▸ **What to work on**
According to the passage on IRS tax help and tax code complexity, what range of taxes owed did the 46 experts surveyed in 1998 calculate?

== Passage ==

In a 2005 test of the system by the Treasury Inspector General, 35% of answers were incorrect. The Treasury Inspector General tested the system again to measure the quality of the taxpayer assistance during the 2005 filing season.

The bad news, according to a Nov. 15 Government Accountability Office report: The accuracy rate for responding to tax law questions was basically unchanged from 2004.

Since 1988, Money magazine has conducted an annual study where 50 tax professionals, including attorneys and certified public accountants, have been asked to complete a tax return for a hypothetical family.

The results have been unnerving. The professional preparers come up with different results each year -- with spreads of as much as $1,000.

The bad news is that IRS advice is not binding -- whether given in person or in print. You also can't rely on IRS publications, even the famed Publication 17, Your Federal Income Tax. If there's a mistake in print -- tough! MSN Money - Can you turn to the IRS for tax help

One famous demonstration of excessive complexity comes from Money magazine’s annual test of tax experts, who are asked to compute taxes for a hypothetical family. In 1998, the 46 experts surveyed came up with 46 different answers; their calculations of taxes owed ranged from $34,240 to $68,912.IPI Publication Quick Study- IPI Policy Report - # 168

 60,000+ pages of tax code is an invitation to cheat and very easy to make mistakes. Plus, the IRS uses the code and it's power to abuse taxpayers. See IRS Abuse Reports.

===
== Entries provided ==

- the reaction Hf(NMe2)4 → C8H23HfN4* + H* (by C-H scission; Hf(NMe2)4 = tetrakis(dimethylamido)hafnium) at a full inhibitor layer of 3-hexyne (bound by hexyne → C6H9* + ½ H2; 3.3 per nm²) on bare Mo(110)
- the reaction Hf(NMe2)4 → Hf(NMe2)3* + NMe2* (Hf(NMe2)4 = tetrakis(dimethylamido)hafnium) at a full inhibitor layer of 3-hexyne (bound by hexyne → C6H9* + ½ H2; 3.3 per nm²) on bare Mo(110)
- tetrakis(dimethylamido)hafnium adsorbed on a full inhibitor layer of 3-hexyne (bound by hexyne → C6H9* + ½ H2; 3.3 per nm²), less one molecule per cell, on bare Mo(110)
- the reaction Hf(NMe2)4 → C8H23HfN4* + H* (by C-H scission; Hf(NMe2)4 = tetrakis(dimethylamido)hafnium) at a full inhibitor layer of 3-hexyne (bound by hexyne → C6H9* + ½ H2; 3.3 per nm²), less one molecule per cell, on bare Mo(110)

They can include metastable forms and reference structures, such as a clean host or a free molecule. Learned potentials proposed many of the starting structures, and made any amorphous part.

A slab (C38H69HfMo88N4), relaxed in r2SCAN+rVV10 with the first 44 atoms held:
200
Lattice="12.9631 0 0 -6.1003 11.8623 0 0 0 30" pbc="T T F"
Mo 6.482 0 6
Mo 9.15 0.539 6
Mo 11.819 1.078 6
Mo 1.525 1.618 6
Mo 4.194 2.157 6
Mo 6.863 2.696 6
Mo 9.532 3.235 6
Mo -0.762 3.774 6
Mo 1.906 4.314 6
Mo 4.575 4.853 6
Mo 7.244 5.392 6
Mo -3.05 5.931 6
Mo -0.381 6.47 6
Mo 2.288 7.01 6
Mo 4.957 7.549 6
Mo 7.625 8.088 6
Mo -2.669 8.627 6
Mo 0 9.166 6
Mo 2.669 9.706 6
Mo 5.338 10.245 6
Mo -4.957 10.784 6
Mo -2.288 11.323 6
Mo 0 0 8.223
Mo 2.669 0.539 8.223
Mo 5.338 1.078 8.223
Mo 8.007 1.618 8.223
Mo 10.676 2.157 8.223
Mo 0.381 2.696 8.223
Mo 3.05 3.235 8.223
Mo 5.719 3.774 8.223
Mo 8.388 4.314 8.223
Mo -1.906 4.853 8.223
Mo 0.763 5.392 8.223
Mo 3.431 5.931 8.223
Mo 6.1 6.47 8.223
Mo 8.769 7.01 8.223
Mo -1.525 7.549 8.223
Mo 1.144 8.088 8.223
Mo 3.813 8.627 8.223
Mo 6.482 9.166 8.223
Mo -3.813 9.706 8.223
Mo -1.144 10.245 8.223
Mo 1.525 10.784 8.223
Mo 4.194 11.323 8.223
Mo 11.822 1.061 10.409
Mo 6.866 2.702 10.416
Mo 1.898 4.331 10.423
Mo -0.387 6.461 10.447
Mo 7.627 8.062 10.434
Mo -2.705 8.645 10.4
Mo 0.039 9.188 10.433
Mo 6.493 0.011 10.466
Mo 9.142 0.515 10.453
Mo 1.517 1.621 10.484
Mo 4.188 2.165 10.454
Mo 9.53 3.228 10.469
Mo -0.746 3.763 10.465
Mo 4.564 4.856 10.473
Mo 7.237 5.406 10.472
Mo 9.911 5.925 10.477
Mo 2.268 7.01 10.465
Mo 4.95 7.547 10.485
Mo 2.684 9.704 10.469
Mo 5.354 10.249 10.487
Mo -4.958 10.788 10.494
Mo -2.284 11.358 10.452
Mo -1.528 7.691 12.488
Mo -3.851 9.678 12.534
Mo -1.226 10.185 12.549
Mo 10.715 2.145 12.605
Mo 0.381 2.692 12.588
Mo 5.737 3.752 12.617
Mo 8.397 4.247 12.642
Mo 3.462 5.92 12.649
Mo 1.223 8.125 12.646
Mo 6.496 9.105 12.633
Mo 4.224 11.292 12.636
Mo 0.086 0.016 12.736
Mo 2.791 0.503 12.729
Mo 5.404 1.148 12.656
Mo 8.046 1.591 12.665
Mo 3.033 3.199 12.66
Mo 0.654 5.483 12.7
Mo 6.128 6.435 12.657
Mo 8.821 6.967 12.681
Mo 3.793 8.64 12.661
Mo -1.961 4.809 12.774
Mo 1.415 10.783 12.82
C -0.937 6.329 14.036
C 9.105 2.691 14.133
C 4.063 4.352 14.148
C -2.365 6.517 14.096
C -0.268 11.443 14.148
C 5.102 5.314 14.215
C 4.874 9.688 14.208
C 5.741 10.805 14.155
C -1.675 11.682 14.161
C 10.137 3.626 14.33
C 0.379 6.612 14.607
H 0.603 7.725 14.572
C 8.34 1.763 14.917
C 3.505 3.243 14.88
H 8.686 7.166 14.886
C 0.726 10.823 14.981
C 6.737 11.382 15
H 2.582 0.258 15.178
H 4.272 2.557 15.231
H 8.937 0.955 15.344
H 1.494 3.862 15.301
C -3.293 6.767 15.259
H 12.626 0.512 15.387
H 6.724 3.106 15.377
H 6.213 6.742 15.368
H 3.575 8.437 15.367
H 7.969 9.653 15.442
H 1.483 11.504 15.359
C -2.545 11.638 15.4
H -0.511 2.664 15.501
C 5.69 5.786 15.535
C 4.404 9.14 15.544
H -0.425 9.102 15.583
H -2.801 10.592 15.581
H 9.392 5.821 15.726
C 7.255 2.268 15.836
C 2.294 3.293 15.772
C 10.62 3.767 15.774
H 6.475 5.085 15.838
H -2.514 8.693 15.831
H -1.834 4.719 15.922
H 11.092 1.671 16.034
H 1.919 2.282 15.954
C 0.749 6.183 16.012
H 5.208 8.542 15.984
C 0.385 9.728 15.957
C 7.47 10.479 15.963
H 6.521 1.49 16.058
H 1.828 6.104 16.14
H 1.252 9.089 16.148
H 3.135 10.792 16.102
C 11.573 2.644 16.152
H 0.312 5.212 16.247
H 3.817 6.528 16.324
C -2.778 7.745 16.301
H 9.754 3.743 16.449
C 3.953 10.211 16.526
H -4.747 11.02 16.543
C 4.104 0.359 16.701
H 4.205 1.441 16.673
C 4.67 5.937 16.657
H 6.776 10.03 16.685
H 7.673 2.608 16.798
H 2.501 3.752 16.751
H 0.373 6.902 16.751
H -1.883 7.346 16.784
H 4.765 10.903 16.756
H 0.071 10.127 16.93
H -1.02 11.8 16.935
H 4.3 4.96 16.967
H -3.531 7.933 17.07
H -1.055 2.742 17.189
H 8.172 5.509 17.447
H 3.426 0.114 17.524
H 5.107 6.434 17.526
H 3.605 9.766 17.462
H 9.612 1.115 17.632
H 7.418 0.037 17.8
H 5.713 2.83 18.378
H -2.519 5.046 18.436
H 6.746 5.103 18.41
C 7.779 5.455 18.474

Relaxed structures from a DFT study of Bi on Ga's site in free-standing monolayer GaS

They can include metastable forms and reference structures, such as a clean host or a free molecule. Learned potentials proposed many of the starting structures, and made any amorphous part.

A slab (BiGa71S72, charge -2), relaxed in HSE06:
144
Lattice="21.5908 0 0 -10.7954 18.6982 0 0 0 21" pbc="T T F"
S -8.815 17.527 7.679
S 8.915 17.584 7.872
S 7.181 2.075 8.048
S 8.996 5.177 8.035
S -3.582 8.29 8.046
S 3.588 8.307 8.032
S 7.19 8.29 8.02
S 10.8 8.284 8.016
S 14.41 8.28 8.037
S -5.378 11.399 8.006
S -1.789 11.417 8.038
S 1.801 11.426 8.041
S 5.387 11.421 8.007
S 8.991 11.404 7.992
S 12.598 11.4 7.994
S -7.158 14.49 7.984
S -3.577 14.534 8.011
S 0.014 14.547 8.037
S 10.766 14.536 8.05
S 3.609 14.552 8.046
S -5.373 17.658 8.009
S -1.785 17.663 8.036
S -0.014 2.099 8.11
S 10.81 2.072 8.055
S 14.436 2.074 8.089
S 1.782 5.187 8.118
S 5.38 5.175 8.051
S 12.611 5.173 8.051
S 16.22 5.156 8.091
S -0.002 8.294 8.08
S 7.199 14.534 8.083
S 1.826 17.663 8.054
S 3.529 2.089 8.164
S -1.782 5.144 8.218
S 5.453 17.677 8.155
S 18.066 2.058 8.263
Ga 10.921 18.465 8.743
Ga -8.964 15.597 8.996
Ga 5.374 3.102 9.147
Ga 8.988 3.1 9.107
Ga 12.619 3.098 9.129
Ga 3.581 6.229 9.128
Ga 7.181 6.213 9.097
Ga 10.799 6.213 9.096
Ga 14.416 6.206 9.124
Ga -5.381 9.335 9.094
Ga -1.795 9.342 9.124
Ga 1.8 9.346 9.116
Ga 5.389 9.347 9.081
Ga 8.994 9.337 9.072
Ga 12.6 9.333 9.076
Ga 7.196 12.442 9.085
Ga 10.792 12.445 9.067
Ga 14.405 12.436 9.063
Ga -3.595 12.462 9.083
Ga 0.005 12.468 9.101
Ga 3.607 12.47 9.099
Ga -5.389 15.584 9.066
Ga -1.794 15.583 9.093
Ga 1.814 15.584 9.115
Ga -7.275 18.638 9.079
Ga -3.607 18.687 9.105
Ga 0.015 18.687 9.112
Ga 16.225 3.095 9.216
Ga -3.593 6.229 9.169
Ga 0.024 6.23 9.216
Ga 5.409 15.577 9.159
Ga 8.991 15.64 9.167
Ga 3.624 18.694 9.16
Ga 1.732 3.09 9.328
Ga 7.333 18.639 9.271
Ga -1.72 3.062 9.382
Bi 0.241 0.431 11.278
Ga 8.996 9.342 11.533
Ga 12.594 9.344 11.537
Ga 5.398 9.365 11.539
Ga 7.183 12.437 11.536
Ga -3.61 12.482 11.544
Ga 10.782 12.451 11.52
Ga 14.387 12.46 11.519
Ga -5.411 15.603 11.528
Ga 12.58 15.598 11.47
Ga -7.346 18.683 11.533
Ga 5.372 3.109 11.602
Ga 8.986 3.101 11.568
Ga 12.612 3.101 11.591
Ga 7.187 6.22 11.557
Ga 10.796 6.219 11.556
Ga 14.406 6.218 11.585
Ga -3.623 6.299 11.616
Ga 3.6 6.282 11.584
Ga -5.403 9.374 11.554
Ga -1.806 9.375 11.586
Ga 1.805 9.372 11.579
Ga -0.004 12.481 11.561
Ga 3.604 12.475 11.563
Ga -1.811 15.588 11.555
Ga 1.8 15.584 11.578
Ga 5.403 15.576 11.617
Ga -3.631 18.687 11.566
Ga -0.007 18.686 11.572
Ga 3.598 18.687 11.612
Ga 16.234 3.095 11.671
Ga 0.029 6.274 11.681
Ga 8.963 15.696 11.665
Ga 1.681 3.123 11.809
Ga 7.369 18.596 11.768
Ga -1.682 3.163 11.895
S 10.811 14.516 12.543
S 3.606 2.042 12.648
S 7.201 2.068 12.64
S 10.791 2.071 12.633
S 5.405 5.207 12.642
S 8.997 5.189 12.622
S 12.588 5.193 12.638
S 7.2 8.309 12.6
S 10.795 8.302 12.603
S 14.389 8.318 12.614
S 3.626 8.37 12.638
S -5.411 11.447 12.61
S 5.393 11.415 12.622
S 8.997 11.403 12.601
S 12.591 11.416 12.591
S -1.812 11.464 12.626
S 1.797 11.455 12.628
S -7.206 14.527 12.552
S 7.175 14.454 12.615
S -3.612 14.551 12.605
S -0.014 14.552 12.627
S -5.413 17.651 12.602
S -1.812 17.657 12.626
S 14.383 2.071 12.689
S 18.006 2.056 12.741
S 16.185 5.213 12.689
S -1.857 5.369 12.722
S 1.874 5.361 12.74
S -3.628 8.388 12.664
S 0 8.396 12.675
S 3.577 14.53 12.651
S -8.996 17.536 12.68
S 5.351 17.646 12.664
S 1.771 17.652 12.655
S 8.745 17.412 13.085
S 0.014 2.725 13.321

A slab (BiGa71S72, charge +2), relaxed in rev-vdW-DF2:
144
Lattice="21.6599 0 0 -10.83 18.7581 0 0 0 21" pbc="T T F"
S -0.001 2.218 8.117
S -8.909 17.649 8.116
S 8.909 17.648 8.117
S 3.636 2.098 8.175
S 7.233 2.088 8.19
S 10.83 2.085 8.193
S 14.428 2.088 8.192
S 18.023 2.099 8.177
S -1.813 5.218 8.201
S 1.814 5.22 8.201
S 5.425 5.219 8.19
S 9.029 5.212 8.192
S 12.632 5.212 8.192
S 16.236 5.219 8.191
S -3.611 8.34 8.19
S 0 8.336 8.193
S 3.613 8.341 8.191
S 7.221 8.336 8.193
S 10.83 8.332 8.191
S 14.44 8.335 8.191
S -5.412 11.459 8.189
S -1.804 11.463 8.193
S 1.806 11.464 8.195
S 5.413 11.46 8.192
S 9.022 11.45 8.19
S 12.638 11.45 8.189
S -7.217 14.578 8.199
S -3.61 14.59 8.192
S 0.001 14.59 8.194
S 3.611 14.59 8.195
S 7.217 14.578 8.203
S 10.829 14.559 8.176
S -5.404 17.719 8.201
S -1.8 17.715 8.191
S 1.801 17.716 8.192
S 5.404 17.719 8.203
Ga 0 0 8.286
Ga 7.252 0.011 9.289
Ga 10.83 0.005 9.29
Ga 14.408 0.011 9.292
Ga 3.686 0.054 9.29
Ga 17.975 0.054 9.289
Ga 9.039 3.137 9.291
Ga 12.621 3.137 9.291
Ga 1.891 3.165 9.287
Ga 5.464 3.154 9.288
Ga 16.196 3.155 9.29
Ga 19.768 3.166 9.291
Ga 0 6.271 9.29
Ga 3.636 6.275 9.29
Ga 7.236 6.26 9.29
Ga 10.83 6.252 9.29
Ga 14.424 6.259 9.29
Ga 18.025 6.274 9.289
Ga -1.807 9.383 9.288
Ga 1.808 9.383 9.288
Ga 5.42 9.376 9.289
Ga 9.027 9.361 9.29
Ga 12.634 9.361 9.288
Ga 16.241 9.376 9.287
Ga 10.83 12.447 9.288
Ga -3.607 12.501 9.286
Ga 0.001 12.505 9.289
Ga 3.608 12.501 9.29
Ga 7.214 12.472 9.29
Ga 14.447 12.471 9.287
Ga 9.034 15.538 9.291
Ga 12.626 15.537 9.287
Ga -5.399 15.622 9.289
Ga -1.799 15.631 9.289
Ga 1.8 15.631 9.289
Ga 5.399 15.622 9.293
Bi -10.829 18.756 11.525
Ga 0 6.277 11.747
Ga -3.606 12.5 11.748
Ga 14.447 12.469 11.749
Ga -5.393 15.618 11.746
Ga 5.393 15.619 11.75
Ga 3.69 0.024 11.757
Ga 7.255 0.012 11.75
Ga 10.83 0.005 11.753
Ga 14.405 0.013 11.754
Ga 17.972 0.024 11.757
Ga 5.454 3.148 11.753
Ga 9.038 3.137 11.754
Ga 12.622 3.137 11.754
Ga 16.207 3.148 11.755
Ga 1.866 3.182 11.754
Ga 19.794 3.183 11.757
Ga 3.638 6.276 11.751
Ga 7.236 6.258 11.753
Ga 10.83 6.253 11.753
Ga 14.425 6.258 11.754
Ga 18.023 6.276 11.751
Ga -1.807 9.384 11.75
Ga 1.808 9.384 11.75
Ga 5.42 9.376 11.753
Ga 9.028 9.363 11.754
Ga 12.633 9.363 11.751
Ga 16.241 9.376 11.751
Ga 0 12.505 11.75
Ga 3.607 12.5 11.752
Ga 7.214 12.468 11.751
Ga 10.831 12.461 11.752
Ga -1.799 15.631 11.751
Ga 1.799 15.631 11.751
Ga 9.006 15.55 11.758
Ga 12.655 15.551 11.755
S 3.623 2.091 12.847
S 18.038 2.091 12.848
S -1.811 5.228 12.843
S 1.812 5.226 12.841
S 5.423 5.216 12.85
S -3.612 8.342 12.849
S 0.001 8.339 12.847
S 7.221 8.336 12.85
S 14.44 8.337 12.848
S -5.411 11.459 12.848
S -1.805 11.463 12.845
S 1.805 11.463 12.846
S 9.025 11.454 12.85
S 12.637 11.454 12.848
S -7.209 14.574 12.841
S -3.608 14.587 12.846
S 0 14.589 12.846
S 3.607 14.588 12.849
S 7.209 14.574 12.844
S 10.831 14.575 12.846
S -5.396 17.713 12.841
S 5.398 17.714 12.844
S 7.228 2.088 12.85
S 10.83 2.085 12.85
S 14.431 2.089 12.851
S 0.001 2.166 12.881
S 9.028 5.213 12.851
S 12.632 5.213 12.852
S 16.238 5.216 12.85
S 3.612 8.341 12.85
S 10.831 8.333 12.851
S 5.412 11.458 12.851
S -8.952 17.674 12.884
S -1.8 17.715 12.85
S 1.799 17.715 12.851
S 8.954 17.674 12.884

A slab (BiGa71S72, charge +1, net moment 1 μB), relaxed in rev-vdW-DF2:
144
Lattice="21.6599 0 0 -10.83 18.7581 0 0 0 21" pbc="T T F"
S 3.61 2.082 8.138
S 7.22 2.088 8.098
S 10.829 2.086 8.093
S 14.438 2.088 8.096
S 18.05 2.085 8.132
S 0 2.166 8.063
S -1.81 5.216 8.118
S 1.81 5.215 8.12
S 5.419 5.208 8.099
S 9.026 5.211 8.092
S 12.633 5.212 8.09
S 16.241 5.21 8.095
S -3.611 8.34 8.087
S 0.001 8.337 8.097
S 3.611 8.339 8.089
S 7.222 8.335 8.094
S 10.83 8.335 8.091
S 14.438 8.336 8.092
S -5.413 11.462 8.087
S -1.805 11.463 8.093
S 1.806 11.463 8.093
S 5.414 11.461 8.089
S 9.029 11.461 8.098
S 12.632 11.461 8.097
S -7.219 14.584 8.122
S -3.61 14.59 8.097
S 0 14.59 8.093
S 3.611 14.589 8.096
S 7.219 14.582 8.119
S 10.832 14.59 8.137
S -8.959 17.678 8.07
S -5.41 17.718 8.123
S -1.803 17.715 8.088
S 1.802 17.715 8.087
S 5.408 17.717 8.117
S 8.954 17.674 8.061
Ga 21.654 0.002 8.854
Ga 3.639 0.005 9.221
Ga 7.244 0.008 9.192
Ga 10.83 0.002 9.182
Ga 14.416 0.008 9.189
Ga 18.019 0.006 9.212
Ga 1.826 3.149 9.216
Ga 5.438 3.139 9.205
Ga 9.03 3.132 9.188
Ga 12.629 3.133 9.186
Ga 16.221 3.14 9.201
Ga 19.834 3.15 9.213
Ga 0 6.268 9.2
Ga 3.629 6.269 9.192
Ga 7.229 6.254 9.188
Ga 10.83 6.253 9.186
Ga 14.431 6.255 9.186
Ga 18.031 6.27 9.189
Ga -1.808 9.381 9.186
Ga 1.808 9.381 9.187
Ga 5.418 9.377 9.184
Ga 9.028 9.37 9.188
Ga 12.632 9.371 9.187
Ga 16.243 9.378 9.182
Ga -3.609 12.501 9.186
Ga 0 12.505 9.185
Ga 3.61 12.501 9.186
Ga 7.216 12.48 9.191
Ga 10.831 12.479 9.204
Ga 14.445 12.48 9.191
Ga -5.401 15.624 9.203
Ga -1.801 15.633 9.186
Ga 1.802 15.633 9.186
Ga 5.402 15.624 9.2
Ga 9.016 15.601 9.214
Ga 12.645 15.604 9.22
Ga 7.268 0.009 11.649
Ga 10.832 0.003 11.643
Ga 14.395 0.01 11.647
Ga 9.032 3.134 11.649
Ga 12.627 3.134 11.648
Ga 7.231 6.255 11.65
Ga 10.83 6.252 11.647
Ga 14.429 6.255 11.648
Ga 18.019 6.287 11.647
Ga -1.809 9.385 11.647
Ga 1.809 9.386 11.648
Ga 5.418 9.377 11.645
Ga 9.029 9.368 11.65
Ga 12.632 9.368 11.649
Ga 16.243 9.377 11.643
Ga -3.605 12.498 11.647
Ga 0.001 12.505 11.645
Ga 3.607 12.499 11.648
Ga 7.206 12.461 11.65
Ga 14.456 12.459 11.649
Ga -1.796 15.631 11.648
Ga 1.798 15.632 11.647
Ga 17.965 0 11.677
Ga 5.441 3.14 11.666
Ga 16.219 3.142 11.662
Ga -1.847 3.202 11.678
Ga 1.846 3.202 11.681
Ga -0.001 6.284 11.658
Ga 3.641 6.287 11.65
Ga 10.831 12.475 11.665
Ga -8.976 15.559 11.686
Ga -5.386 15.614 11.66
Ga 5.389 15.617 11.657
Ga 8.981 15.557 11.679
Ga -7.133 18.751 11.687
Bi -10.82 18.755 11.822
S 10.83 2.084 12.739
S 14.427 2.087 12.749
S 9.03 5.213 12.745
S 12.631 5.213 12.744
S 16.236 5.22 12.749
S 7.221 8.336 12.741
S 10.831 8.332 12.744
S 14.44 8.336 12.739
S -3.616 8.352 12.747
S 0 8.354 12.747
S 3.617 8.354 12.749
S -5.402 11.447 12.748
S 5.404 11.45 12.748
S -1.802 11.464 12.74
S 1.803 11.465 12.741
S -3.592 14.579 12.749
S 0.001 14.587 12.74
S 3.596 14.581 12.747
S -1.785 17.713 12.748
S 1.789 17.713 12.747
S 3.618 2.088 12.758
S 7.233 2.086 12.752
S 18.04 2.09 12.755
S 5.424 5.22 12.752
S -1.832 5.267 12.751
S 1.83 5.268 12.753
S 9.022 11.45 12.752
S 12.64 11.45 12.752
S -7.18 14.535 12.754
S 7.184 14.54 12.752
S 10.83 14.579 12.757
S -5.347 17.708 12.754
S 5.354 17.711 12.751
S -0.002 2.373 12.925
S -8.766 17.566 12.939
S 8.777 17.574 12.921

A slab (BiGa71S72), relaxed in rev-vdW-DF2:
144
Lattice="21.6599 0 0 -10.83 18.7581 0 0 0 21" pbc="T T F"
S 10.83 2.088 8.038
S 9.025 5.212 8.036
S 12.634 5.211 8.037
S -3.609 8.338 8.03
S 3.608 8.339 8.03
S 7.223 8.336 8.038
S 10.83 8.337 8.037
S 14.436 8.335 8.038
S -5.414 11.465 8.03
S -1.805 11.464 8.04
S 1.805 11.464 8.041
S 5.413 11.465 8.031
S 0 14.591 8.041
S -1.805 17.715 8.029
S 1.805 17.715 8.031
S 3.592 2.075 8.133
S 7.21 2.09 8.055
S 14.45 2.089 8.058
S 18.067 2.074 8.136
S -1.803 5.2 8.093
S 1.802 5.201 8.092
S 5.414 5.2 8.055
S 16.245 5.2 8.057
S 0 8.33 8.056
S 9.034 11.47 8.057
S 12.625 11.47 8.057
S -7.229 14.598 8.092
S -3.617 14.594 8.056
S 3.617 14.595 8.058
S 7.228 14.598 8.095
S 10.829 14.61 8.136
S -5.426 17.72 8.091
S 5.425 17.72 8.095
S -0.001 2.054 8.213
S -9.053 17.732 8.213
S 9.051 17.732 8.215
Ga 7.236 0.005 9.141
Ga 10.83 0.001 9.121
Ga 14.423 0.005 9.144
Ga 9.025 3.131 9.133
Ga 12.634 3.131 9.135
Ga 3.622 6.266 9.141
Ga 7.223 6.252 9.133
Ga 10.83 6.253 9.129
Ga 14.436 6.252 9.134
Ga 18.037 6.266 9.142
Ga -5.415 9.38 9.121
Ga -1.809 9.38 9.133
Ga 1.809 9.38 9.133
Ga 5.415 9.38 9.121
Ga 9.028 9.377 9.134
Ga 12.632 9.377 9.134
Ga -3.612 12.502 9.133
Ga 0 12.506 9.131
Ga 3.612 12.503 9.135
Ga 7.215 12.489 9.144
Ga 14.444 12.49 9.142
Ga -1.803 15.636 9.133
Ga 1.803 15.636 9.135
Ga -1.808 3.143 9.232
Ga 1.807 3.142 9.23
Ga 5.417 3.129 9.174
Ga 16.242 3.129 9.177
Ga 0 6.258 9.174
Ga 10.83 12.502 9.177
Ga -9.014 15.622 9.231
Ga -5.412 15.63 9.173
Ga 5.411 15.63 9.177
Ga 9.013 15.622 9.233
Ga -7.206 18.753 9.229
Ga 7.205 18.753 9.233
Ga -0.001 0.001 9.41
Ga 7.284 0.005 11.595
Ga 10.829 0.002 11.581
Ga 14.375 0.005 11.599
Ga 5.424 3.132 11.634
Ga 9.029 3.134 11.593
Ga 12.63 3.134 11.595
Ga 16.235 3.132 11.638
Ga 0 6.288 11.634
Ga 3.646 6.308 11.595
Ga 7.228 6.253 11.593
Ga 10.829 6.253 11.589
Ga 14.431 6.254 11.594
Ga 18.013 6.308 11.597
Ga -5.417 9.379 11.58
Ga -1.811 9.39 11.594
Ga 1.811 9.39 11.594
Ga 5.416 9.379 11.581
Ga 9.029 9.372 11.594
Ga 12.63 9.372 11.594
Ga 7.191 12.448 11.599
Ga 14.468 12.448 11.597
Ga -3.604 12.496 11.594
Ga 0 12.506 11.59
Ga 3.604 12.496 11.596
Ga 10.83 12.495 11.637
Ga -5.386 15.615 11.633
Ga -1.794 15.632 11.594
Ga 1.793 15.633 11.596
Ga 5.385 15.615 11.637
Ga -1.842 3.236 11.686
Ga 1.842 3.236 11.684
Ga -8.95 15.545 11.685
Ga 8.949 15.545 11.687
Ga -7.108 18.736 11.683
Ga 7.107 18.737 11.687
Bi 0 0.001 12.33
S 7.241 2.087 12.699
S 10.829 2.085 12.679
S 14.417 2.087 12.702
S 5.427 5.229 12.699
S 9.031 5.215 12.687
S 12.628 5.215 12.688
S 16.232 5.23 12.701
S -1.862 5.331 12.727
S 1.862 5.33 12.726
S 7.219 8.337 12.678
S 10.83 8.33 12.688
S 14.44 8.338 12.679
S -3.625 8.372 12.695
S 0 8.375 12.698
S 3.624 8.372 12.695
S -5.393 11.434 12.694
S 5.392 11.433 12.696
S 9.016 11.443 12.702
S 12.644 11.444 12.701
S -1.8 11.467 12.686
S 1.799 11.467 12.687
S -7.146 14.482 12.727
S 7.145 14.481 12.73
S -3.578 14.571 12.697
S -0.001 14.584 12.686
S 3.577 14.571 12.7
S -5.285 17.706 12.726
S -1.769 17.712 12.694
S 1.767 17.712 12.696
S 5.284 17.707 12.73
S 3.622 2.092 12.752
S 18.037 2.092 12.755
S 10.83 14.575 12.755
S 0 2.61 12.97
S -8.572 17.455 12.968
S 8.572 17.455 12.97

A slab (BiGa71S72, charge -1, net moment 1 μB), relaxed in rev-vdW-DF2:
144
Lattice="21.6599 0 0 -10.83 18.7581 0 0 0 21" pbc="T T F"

===

▸ **Answer section**
From $34,240 to $68,912.